Brief: Please check these statements against the post on wood finishing, answering yes or no for each and quoting the words that decide it: (a) The writer sands with grits finer than 220 before sealing. (b) The writer has ordered a 1.0 needle size. (c) The writer levels the sealer coats with 400 grit once the wood is filled and sealed.

Page text:

|---|

Posted: Sun Apr 26, 2020 8:26 am
by tippie53
it has been a while since we got many questions on finish work and I want to bring you up to date on what I have learned.
I cannot stress enough the importance of prep work. I don't sand past 220 grit to allow some tooth for the finish to hang on to. If you sand too fine you burnish the wood and you loose that mechanical hold. This is often the cause of many adhesion issues.
So here is what I do.
A after sanding Seal
I use shellac or vinyl sealer depending on the finish I am spraying. I use 2 brands of lacquer. I stopped using sherwinn williams and use minwax and Mowhawk. I use the gloss and satin.
Now hear is where we get more technical.
The mix and application. I am using a Fuji Semi pro 2 sprayer with turbine. I also have 2 conventional spray guns but haven't used them for a while. I will be breaking them back out.
I will tell you that technique is as important as product. You have to work with the material and find what works for you. So I use a basic mix. On shellac a 25% thinned spray.. The one thing I can tell you is play with different needle sizes.This is what determines how much material comes out and the size of the droplets. I have a 1.3 in my gun and ordered a 1.0 to see how this will work.
So lets talk about mixes.
A use a filter to screen the finish before and after mixing. I like to use a small amount of retarder and thinner on the sealer. Mowhawk sealer 5 to 10% retarded 20% thinner . I use 2 coats then level sand and apply a filler. I use 2 fillers.
https://www.lmii.com/pore-fillers/3033- ... 16-oz.html
https://www.lmii.com/search?controller= ... sed+filler
I used to use pore o paq and will if I need to but the advantages of these are time as they dry in 40 min and you can get 3 coats in a day . You can also hit the sealer at the end of the day if you can give it a good hour dry time. They build pretty fast.
Once filled and sealed I do 3 coats of sealer the a light level sand with 400 grit. Then after sanding I double check to see I am level and ready for finishing.

this is my sealing process.

|---|

Listed entries:
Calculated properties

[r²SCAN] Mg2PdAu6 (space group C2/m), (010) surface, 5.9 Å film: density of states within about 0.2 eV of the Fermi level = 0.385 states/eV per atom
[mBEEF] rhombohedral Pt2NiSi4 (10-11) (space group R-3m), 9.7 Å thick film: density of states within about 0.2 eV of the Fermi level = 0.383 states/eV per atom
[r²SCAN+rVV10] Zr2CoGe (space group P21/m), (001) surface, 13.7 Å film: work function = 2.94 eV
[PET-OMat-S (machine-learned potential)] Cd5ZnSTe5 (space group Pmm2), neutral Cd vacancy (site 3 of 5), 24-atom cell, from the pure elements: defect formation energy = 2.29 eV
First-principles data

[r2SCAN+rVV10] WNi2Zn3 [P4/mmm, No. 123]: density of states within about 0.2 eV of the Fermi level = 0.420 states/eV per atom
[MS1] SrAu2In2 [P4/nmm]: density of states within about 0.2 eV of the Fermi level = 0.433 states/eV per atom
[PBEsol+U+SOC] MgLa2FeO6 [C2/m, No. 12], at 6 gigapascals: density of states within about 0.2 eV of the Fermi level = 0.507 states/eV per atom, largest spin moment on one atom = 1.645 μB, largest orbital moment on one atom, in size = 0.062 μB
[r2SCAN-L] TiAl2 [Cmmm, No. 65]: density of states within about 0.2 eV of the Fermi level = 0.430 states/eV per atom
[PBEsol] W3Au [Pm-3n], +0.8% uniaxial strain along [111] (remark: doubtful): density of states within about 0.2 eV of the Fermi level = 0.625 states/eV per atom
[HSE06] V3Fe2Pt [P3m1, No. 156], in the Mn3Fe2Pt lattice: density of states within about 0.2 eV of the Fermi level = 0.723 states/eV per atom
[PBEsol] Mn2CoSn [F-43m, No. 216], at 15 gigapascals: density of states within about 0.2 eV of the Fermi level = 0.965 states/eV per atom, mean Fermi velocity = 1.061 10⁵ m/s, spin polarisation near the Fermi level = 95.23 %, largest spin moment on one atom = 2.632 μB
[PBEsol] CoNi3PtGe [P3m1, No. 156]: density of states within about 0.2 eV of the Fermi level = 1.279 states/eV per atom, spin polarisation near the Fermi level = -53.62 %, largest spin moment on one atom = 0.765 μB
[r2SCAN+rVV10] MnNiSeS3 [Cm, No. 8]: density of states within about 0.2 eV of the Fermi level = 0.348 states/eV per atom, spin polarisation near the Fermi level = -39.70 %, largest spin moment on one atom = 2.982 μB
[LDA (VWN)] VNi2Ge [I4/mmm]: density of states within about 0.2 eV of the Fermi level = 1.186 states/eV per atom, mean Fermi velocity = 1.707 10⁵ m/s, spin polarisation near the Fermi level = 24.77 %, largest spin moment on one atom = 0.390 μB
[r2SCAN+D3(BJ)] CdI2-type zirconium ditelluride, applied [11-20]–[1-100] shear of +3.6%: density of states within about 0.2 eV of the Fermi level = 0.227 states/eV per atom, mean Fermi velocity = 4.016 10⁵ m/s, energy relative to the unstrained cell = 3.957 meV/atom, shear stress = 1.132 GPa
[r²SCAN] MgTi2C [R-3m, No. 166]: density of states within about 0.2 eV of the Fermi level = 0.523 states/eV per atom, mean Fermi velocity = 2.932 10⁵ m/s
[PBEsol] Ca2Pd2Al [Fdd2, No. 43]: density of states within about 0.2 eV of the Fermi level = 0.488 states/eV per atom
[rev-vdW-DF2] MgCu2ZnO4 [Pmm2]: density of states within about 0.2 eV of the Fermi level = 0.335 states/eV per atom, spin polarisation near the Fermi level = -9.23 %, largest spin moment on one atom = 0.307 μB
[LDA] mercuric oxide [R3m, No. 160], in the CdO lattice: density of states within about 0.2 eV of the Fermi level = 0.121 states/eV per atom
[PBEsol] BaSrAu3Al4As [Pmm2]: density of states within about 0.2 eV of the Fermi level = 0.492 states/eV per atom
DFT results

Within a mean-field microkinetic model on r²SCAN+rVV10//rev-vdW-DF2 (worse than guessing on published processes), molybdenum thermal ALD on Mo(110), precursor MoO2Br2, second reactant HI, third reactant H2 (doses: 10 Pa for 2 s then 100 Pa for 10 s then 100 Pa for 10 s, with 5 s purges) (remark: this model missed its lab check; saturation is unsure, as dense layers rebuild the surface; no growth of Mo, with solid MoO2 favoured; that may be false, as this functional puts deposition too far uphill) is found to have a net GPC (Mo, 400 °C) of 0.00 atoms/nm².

|---|

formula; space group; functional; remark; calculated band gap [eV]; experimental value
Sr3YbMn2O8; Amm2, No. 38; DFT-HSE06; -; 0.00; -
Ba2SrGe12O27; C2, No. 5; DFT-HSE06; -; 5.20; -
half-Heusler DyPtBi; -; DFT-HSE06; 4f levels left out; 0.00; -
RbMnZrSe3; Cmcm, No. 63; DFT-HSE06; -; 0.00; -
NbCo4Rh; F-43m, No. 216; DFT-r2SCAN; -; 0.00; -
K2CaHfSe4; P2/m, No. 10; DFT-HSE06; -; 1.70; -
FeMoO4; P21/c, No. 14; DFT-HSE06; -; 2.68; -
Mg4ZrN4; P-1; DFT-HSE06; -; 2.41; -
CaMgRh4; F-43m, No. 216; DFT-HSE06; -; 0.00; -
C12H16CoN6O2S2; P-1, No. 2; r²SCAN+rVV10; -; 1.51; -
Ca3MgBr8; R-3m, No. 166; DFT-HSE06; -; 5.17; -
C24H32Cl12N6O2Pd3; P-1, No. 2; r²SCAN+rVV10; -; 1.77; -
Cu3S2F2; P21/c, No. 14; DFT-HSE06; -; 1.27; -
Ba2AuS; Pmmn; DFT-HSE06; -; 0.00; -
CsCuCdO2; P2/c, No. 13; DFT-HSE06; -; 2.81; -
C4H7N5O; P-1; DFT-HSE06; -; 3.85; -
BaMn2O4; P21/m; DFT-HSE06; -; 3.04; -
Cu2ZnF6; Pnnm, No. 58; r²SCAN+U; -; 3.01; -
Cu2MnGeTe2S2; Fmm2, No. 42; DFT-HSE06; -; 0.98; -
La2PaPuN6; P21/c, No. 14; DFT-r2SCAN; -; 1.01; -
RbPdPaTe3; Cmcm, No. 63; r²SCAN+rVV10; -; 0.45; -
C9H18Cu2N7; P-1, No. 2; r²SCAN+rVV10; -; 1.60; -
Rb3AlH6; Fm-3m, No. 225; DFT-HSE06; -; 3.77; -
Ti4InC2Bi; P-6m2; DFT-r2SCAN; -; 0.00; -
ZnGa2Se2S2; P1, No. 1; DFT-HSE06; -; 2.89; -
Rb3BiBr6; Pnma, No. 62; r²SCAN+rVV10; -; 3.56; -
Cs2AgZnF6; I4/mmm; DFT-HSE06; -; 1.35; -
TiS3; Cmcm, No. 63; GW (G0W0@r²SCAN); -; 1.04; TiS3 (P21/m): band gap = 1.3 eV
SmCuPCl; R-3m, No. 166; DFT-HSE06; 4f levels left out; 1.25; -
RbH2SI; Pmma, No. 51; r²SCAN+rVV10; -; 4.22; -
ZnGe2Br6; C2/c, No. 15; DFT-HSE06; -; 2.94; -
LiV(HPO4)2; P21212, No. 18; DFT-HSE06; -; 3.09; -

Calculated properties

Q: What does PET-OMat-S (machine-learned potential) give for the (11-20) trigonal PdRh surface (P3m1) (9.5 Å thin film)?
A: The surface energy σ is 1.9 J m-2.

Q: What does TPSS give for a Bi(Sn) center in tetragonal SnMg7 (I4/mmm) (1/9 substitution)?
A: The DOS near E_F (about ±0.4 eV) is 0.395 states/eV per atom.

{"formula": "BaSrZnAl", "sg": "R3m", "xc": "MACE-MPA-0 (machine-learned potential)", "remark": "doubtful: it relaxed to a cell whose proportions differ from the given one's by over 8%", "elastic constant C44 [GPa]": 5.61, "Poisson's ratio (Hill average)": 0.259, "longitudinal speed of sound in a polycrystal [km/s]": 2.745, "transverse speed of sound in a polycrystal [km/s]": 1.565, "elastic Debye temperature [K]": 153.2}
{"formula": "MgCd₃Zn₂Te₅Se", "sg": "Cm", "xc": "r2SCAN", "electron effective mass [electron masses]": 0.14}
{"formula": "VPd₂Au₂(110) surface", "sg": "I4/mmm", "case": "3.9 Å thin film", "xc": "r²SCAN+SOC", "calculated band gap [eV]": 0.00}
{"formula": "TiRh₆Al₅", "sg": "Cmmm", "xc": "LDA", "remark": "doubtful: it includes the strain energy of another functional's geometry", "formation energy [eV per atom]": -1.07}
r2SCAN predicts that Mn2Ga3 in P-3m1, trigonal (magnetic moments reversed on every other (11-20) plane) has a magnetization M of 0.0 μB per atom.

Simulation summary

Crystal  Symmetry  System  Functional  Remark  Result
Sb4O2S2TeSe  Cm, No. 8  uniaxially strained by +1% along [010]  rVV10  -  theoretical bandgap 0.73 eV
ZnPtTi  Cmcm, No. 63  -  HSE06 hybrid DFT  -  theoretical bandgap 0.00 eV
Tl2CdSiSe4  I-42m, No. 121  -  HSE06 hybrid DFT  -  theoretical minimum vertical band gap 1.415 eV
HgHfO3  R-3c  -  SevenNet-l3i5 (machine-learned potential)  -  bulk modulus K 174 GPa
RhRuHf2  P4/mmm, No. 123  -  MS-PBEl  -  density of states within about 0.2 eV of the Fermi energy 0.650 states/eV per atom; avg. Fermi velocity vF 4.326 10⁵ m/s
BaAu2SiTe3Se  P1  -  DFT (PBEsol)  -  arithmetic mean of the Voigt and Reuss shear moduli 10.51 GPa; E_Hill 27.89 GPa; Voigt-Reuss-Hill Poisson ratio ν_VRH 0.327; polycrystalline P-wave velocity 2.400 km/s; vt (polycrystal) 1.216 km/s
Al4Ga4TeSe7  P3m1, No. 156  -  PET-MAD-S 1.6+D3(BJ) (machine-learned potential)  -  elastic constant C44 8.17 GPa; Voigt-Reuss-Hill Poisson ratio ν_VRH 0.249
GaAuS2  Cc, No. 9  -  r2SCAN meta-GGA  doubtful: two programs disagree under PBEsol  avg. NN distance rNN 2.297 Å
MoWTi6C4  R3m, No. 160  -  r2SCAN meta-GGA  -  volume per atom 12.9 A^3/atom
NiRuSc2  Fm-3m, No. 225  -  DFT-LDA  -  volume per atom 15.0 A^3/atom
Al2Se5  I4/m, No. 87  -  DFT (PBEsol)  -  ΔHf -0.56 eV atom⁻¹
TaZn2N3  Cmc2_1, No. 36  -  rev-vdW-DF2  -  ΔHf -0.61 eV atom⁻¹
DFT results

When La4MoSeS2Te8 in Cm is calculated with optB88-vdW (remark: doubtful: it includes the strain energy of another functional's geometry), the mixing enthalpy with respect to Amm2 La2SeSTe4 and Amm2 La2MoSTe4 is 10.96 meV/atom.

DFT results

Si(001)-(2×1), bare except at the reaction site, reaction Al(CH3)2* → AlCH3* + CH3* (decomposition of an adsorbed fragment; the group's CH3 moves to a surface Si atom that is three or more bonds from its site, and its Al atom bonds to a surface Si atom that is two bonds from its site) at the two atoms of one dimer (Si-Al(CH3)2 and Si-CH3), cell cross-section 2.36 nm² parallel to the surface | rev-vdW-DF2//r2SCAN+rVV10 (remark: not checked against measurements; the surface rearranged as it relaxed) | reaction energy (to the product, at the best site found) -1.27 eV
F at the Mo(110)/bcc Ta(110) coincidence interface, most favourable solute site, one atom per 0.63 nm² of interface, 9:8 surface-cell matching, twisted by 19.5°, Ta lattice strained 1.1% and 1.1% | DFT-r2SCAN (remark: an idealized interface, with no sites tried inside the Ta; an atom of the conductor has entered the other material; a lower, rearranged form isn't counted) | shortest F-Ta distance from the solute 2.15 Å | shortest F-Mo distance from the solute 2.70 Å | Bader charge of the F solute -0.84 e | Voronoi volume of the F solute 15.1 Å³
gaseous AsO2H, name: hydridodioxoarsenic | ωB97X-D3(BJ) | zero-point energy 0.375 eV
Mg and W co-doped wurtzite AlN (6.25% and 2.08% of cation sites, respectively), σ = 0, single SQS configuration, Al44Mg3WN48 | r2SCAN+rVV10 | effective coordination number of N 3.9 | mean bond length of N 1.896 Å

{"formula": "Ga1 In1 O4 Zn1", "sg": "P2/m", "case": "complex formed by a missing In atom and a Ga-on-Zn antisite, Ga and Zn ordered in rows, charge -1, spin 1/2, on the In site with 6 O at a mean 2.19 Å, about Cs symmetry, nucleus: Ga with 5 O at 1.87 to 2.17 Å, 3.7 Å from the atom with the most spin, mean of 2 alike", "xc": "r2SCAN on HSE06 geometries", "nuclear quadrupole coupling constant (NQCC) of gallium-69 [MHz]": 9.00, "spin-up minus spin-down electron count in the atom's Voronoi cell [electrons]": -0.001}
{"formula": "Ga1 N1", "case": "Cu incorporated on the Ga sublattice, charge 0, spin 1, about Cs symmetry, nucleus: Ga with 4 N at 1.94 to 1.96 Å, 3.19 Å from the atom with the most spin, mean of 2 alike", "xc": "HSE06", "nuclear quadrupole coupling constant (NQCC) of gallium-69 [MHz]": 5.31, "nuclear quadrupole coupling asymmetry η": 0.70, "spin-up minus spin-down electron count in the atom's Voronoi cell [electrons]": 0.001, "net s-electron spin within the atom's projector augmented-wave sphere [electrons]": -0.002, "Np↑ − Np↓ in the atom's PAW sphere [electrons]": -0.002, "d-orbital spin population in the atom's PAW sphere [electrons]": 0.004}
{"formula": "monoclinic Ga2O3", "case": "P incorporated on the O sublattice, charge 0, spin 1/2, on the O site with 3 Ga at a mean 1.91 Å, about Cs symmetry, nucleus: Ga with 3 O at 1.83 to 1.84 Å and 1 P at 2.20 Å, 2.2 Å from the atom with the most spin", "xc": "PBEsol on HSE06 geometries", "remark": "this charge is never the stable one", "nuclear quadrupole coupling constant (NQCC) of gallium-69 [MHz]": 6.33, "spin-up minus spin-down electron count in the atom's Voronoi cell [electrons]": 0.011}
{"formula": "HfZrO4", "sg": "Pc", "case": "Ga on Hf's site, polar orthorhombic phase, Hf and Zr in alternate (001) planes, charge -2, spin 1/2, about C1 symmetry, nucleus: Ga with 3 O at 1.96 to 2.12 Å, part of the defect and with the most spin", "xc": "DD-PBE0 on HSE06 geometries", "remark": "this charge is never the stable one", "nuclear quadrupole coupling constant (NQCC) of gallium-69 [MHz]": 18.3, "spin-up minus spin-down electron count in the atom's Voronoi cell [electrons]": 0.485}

|---|

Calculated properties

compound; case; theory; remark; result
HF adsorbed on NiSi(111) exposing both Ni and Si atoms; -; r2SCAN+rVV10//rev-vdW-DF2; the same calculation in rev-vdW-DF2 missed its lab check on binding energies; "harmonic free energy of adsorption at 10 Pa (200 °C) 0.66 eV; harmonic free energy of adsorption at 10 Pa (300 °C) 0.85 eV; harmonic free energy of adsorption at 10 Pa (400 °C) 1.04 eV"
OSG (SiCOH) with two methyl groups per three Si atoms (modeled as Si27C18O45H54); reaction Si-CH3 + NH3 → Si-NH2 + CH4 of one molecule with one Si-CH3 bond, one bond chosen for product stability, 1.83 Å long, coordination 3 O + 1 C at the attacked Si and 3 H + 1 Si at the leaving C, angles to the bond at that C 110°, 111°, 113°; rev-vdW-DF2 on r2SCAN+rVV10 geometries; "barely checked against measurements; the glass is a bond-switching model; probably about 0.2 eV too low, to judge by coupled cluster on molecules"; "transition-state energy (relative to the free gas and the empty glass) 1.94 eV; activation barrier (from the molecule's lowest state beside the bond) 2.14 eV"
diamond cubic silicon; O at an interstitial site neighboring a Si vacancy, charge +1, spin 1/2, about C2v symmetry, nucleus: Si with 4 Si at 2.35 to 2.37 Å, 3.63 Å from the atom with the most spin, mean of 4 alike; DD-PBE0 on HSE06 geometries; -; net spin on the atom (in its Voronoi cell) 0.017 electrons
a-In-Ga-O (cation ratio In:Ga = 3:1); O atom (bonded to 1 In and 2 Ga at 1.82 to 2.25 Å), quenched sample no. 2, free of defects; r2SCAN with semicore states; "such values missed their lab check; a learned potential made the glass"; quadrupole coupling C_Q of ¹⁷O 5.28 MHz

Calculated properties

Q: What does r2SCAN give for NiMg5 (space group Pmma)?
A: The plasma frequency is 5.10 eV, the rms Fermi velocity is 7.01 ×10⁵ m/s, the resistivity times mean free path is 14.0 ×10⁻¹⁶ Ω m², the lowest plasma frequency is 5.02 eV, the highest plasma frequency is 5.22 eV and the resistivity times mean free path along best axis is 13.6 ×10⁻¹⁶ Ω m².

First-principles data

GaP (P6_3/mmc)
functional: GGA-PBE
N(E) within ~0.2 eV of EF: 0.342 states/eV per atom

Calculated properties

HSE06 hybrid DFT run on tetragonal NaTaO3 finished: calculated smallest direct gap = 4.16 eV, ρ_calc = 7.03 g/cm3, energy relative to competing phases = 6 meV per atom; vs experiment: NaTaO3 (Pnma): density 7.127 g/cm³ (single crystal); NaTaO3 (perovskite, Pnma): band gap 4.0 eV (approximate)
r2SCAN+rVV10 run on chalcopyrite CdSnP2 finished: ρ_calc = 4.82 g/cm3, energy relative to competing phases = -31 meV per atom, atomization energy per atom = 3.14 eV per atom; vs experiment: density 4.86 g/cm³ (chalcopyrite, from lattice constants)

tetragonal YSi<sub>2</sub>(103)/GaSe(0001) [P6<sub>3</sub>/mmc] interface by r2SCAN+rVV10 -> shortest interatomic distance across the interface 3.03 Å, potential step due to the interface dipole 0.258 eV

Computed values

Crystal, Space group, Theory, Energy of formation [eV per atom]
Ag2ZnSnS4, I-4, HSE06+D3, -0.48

|---|

Exercise result:
(a) No: "I don't sand past 220 grit"
(b) Yes: "I have a 1.3 in my gun and ordered a 1.0 to see how this will work."
(c) Yes: "Once filled and sealed I do 3 coats of sealer the a light level sand with 400 grit."